A study released today by the Institute for Higher Education Policy (IHEP) found that since no-loan financial aid programs were introduced in universities 15 years ago, nominal economic diversity has been achieved on college campuses. No-loan packages replace student loans with grants and scholarships for students whose families earn less than the national median income.
The report, “Economic Diversity Among Selective Colleges: Measuring the Enrollment Impact of ‘No-Loan’ Programs,” sought to discover what highly selective institutions could do to increase the attendance of high-achieving, low-income students.
Students from low-income families are underrepresented in higher education as a whole, the report states, though many are qualified to enroll. Low-income students are frequently overrepresented in community colleges and for-profit institutions, which, according to the report, have lower graduation rates, fewer academic resources for students, and more students per faculty member. More selective institutions can cater better to students because of the resources available to them, but because they charge higher tuition, low-income students don’t apply.

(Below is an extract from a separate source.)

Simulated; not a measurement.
{"formula": "Tl2Pt(IO3)6", "space_group": "R-3", "property": "orbital make-up of the electronic states", "method": {"name": "r²SCAN, with Löwdin's projections of the states", "program": "our DFT code", "known_error": "In our tests on 61 crystals, our DFT code and VASP agreed within 0.05 eV on a centre and 1 point on a share nine times in ten, but another choice of orbitals often changes a share by 10 to 60% of itself, and typically moves a centre by 0.1 eV, or by 0.3 for an early metal's d and 0.7 for a metal's p."}, "notes": ["Our DFT code projects the states on free atoms' orbitals, made orthogonal by Löwdin's method, and our own script averages over energy, so counts and shares are approximate.", "A shell's centre is the mean energy of the middle 80% of its filled states, over all its element's atoms, and its marks are the means around their 10% and 90% points. Its count includes its share of the bonds, so a formally empty shell has one too.", "What a shell has below the lowest energy that is counted, as in the 2s bands of N, O and F, is left out, so its count can be short.", "Energies are from the valence-band top, and states are counted down to −12 eV, or −17 for Tl 6s. A shell may have gaps between its marks, so its centre is a mean and needn't be a level. Weight in a distant band can pull a mark far out, and the centre too.", "The shares of the highest filled and the lowest empty state are means over any states that are degenerate with them. Those within 0.3 eV can differ, since a flatter band nearby can outweigh that state.", "The rest of the states lies in shells that aren't named, such as most elements' outer s, or in no orbital, as between the atoms. Most metals' empty p shells aren't projected on, so their neighbours' counts and shares take in part of that weight.", "These states are calculated without spin–orbit coupling, which would split I 5p, Pt 5d and Tl 6p.", "The remaining notes are on the crystal's structure and ground state.", "In our tests on compounds of Rh, Ir, Pd, Pt or Au with oxygen or a halogen, the gap in r²SCAN was typically 30 to 50% narrower than HSE06's, which may itself be too wide."], "values": {"filled_shells": {"Tl 6s": {"electrons_per_atom": 1.9, "centre_eV": -2.28, "lower_mark_eV": -4.8, "upper_mark_eV": -0.4}, "Tl 6p": {"electrons_per_atom": 0.5, "centre_eV": -3.28, "lower_mark_eV": -6.2, "upper_mark_eV": -1.2}, "Pt 5d": {"electrons_per_atom": 7.6, "centre_eV": -3.66, "lower_mark_eV": -7.1, "upper_mark_eV": -0.4}, "I 5p": {"electrons_per_atom": 2.2, "centre_eV": -5.52, "lower_mark_eV": -7.6, "upper_mark_eV": -2.4}, "O 2p": {"electrons_per_atom": 4.8, "centre_eV": -2.95, "lower_mark_eV": -6.4, "upper_mark_eV": -1.0}}, "shares_within_0.3_eV_of_the_valence_band_top_percent": {"O 2p": 54, "Pt 5d": 22, "Tl 6s": 19, "Tl 6p": 2, "I 5p": 1, "the rest": 2}, "shares_within_0.3_eV_of_the_conduction_band_bottom_percent": {"Pt 5d": 38, "O 2p": 37, "I 5p": 13, "Tl 6p": 1, "the rest": 10}, "shares_of_the_highest_filled_state_percent": {"O 2p": 55, "Tl 6s": 27, "Pt 5d": 15, "Tl 6p": 1, "the rest": 3}, "shares_of_the_lowest_empty_state_percent": {"Pt 5d": 37, "O 2p": 35, "I 5p": 15, "Tl 6p": 2, "the rest": 11}}, "structure": {"cell": {"a": 11.423, "c": 11.469}, "sites": [["Tl", "6c", 0, 0, 0.3327], ["Pt", "3a", 0, 0, 0], ["I", "18f", 0.0222, 0.4131, 0.7748], ["O", "18f", 0.0475, 0.57, 0.3615], ["O", "18f", 0.0613, 0.5347, 0.122], ["O", "18f", 0.0747, 0.9152, 0.1074]], "relaxed_in": "r²SCAN", "starting_structure": "a guess, made by putting other elements into another crystal's structure, and relaxing or resizing it with learned potentials"}, "ground_state": {"method": "r²SCAN", "program": "our DFT code", "energy_above_hull_meV_per_atom": 0, "magnetic_order": "none"}, "run_times": {"this_property": ["Our DFT code, r²SCAN single point with density of states (27 atoms, 4×4×4 k-mesh, 8×8×8 k-mesh for the density of states): 25 s on 16 vCPUs (AMD EPYC)."]}}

“An education system that allows this pattern to persist and that sorts students according to their ability to pay, rather than according to their academic performance, will only perpetuate economic inequality,” report authors state. “Such a system is not only inequitable but inefficient, because excluding talented students from the finest economic opportunities is a missed opportunity to invest in our nation’s collective talents. Policymakers and campus leaders should be concerned about the underrepresentation of low-income students within all sectors of higher education, but particularly among highly selective institutions, which often provide greater opportunities for students who attend.”
The report cites Princeton University as one example of a school that saw success through its no-loan financial aid packages. It was the first to establish a no-loan policy in 1998, when it replaced loans with grants and scholarships from the university’s budget, and pledges to meet all admitted students’ financial aid need without loans, for an estimated $1.7 million annually. Since the program was expanded in 2001 to include all students qualified for financial aid regardless of family income, the average graduate’s debt decreased dramatically: from more than $15,000 in 1999 to less than $4,000 in 2006.
Between 1998 and 2011, 69 highly selective institutions have followed suit in no-loan policies in efforts to reduce cost barriers to high-quality education. Schools with no-loan policies include well-known private institutions, such as Stanford, Northwestern, Emory, Harvard, and Tufts universities, but also are common among large and popular public schools, such as Arizona State University, University of Florida, and the University of North Carolina at Chapel Hill.
While each of the four key schools studied –Princeton, Harvard, UNC and the University of Virginia – saw increased enrollment of low-income students since implementing the policies by as much as 3%, the real impact of no-loan policies may be that more low-income students apply for admission rather than that more low-income students are enrolled. Authors found that institutions actually became more selective in the admission of low-income students, and, according to a similar study, the chosen admitted students are better suited for their new academic homes.
Based on the study’s findings, the IHEP recommends policy changes and actions for institutions and policymakers. It recommends schools promote their no-loan policies to students with the greatest need and diligently use all financial aid available. The federal and state governments should offer incentives for institutions to adopt such programs, the authors recommend.